*** Opening of Exercise text ***

And here’s where things truly shifted for me. David wanted to use Cocteau Twins music for the film, but it would have cost a lot of money. And because David had full creative control, the producers had a conundrum. They didn’t have the budget to pay for the Cocteau Twins, so Dino asked me to write a song instead. I asked that David write some lyrics. David wrote these beautiful lyrics, which Isabella brought to me on a scrap of paper. I wrote music for them, and the title was “The Mysteries of Love.”

When I played him the music, David just loved it. He asked me to find a singer who had a unique voice, someone who could sing like an angel. That’s when I made a few calls and found Julee Cruise. We went to the studio and I had her whisper the song. She made that song float and David went absolutely nuts. And then he asked me to do the score for the film.

BLVR: And that led to you working on Twin Peaks?

AB: David had told me he was working on a show for television called Northwest Passage. Of course, that show later became Twin Peaks. Before he shot any of the scenes, he would come to my office in Manhattan and we would talk through the scenes as I wrote the music. He would go through details, walking me through each scene, and he would get me on a track. We would get into this space. Every project of David’s that I’ve done has been like that.

*** Close of Exercise text ***

▶ Brief
According to the interview about composing music for David's projects, what was the title of the television show that later became Twin Peaks?

*** Opening of Material provided ***

Calculated properties

crystal; space group; case; method; remark; CBM effective mass [mₑ]; expt.
SrMgYTaO6; F-43m; -; optB86b-vdW; -; 0.87; -
C10H14O4Pt; P-1; pressurized to 1.5 GPa; HSE06; -; 2.20; -
C50H56F4N4O2; P-1; -; rVV10; -; 1.80; -
Ba2Bi2O5; P21/c; +0.75% uniaxial strain along [010]; PBEsol; -; 0.59; -
MgGa2SnO6; R3; -; HSE06; -; 0.27; -
Al4As3Sb; R3m; uniaxial strain ∥ [0001]: -2%; HSEsol; -; 0.31; -
Ga2SeS; P2/m; uniaxial strain ∥ [010]: +0.5%; AK13; -; 0.48; -
XeF2; I4/mmm; uniaxial strain ∥ [001]: +1.5%; rVV10; -; 1.28; -
C10H14N4O3; P-1; -; HSE12s; -; 1.45; -
In3Al3P4As2; P3m1; +3% biaxial strain in the (0001) plane; PBEsol; -; 0.08; -
SrAg2SeTe; P3m1; -; HSE06; -; 0.15; -
C4H11NO2S; Pmn21; +3.38% [100]/[001] shear strain; rVV10; -; 0.99; -
HgPb2SnS4; C2/m; -; r2SCAN; doubtful: the gap is so narrow that the bands may be inverted; 0.25; -
beta-Si3N4; -; uniaxial strain ∥ [0001]: -1.6%; PBEsol; doubtful; 0.69; Si3N4 (amorphous): electron mass = 0.5 m_e (film, approximate value)
C6H4FNO2; P-1; pressurized to 1.5 GPa; HSE06+D3; -; 1.99; -
GaSbSe; Cm; -; GLLB-SC; doubtful; 0.21; -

| Formula | System | Functional | Remark | Result |
|---|---|---|---|---|
| amorphous carbon-doped silicon oxide (SiCOH) with a methyl/Si molar ratio of two thirds (represented by Si27C18O45H54) | reaction Si-CH3 + H2 → Si-H + CH4 of one molecule with one Si-CH3 bond, for one 1.84 Å Si–C bond selected for low transition-state energy, attacked Si coordinated by 3 O and 1 C, leaving C by 3 H and 1 Si, at 110°, 111° and 112° to the breaking bond | rev-vdW-DF2 on r2SCAN+rVV10 geometries | the same calculation in r2SCAN+rVV10 missed its lab check on reaction energies; the glass is a bond-switching model | reaction energy (from the free gas and the empty glass, with the by-product removed to the gas, negative if favourable) 0.06 eV |
| amorphous SiOCN containing 11 atomic percent hydrogen (modeled as Si40O40N18C10H14) | one He atom, one cell's bottleneck, ring composition 11 Si, 2 C, 2 N, 7 O, center 2.25 Å from the nearest unperturbed host atom, shortest guest–host distance 2.28 Å (He–H) | r2SCAN on r2SCAN+rVV10 geometries | not checked against measurements; the glass is a bond-switching model | barrier to permeation (highest point of the easiest path through the glass, relative to the free gas) 0.06 eV; barrier to diffusion (highest point of the easiest path through the glass, relative to the lowest site) 0.06 eV |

Calculated properties

CrAl4 (I4/m, no. 87) | PET-OMat-S (machine-learned potential) | volume 14.6 Å³ per atom
Sr3Ag2Zn2P4 (P-3m1, no. 164), +2.4% (10-10) biaxial strain | PET-OMat-S (machine-learned potential) | volume 23.5 Å³ per atom
In5Ga3P4As4 (Cm, no. 8), +0.5% (010) biaxial strain | DFT-PBEsol | volume 24.8 Å³ per atom
Sr4WSnO8 (P4/mmm, no. 123), uniaxially strained by +1.5% along [100] | DFT-PBEsol | volume 14.5 Å³ per atom
Ga7PAs4Sb2 (R3m) | GFN1-xTB (tight binding) | volume 25.2 Å³ per atom
ordered NbSe0.5S0.5 (Cm, no. 8), -2% (001) biaxial strain | PET-MAD-S 1.6 (machine-learned potential) | volume 16.5 Å³ per atom
BaPbRhGe2 (I4mm, no. 107) | r2SCAN+rVV10 | volume 23.5 Å³ per atom
Ir3Te4 (R-3m, no. 166), +0.8% (11-20) biaxial strain | DFT-r2SCAN | volume 24.1 Å³ per atom
Ge5Si10C (P3m1) | PET-OMAD-S (machine-learned potential) | volume 19.6 Å³ per atom
B4NP2As (P3m1, no. 156), at 7.5 GPa | DFT-r2SCAN | volume 10.4 Å³ per atom
InB3N2P2 (Pmm2, no. 25), -1.5% (010) biaxial strain | r2SCAN+rVV10 | volume 13.7 Å³ per atom
Pt (R-3m, no. 166), +2% (0001) biaxial strain | DFT-PBEsol | volume 15.3 Å³ per atom [measured: unstrained Pt (Fm-3m): volume = 15.08 Å³/atom (diffraction)]
C8H18N2O4 (C2/m, no. 12) | rVV10 | volume 8.1 Å³ per atom [measured: volume = 8.38 Å³/atom (298 K, diffraction)]
BaPbSn2O6 (P4/mmm) | DFT-PBEsol | volume 13.7 Å³ per atom
Ta3W2Mo3 (Pmmm) | MACE-MPA-0 (machine-learned potential) | volume 16.6 Å³ per atom
Ba2AsH (P4/nmm) | DFT-HSE06 | volume 28.6 Å³ per atom
Pt5Ni2 (I4/mmm, no. 139), uniaxially strained by +1% along [110] | MEAM (force field) | volume 13.9 Å³ per atom
In5Te6 (C2/m, no. 12) | HSE12s | volume 30.9 Å³ per atom
AuPTe (Cm, no. 8) | DFT-PBEsol | volume 21.8 Å³ per atom
Pb3MoO6 (C2/m, no. 12) | MS2 | volume 15.1 Å³ per atom
Cd6Hg2Se5Te3 (P3m1, no. 156) | DFT-r2SCAN | volume 31.4 Å³ per atom
Ag2CuIn4 (C2/m), at 1 GPa | DFT-PBEsol | volume 20.2 Å³ per atom
Ti8AgAuIn6 (I4/mmm, no. 139) | DFT-PBEsol | volume 17.9 Å³ per atom
NdCuAl (P-62m) | PET-OMat-S (machine-learned potential) | volume 20.7 Å³ per atom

Simulation summary

Q: What does PBEsol+DMFT at 600 K with a fixed double counting give for the Y-Co-Al compound Y₃CoAl₃ (Cmcm, #63) (double counting: fixed, bands: pbesol, kelvin: 600)?
A: The smaller of the magnetic-ion shares of the valence and conduction band edge states in DMFT, taken as 0 when no gap exists or a wide band sets it is 0.00 %.

Q: What does r2SCAN+DMFT at 600 K with a fixed double counting give for the scandium nickel germanide Sc₂Ni₃Ge₅ (Cmc2₁, #36) (double counting: fixed, bands: r2scan, kelvin: 600)?
A: The smaller of the magnetic-ion shares of the valence and conduction band edge states in DMFT, taken as 0 when no gap exists or a wide band sets it is 0.00 %.

Q: What does r2SCAN+DMFT at 600 K with a fixed double counting give for the thallium chromium telluride TlCrTe₂ (P3̄m1, #164)?
A: The smaller of the magnetic-ion shares of the valence and conduction band edge states in DMFT, taken as 0 when no gap exists or a wide band sets it is 0.00 % and the DMFT lasting moment m averaged over the Cr sites is 3.40 μB.

Q: What does PBEsol+DMFT at 600 K with a fixed double counting give for the lanthanum manganese copper antimonide La₂Mn₃Cu₉Sb₇ (P6̄, #174)?
A: The smaller of the magnetic-ion shares of the valence and conduction band edge states in DMFT, taken as 0 when no gap exists or a wide band sets it is 0.00 % and the DMFT lasting moment m averaged over the Mn sites is 3.81 μB.

Task: estimate the r2SCAN+DMFT at 600 K with a fixed double counting result for the manganese cobalt silicide Mn₂Co₃Si (Cmmm, #65).
Answer: smaller of the magnetic-ion shares of the valence and conduction band edge states in DMFT, taken as 0 when no gap exists or a wide band sets it 0.00 % and DMFT lasting moment m averaged over the Mn sites 3.28 μB

Q: What does r2SCAN+DMFT at 600 K with a fixed double counting give for Fe4Al3Si (P4/mmm)?
A: The smaller of the magnetic-ion shares of the valence and conduction band edge states in DMFT, taken as 0 when no gap exists or a wide band sets it is 0.00 % and the DMFT lasting moment m averaged over the Fe sites is 0.69 μB.

Task: estimate the PBEsol+DMFT at 600 K with a fixed double counting result for the Ba-Ni-Ir compound BaNiIr₂ (R3m, #160).
Answer: smaller of the magnetic-ion shares of the valence and conduction band edge states in DMFT, taken as 0 when no gap exists or a wide band sets it 0.00 %

Task: estimate the PBEsol+DMFT at 600 K with a fixed double counting result for V5Ge (P42/mmc) (double counting: fixed, bands: pbesol, kelvin: 600).
Answer: smaller of the magnetic-ion shares of the valence and conduction band edge states in DMFT, taken as 0 when no gap exists or a wide band sets it 0.00 %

*** Close of Material provided ***

▶ Solution
Northwest Passage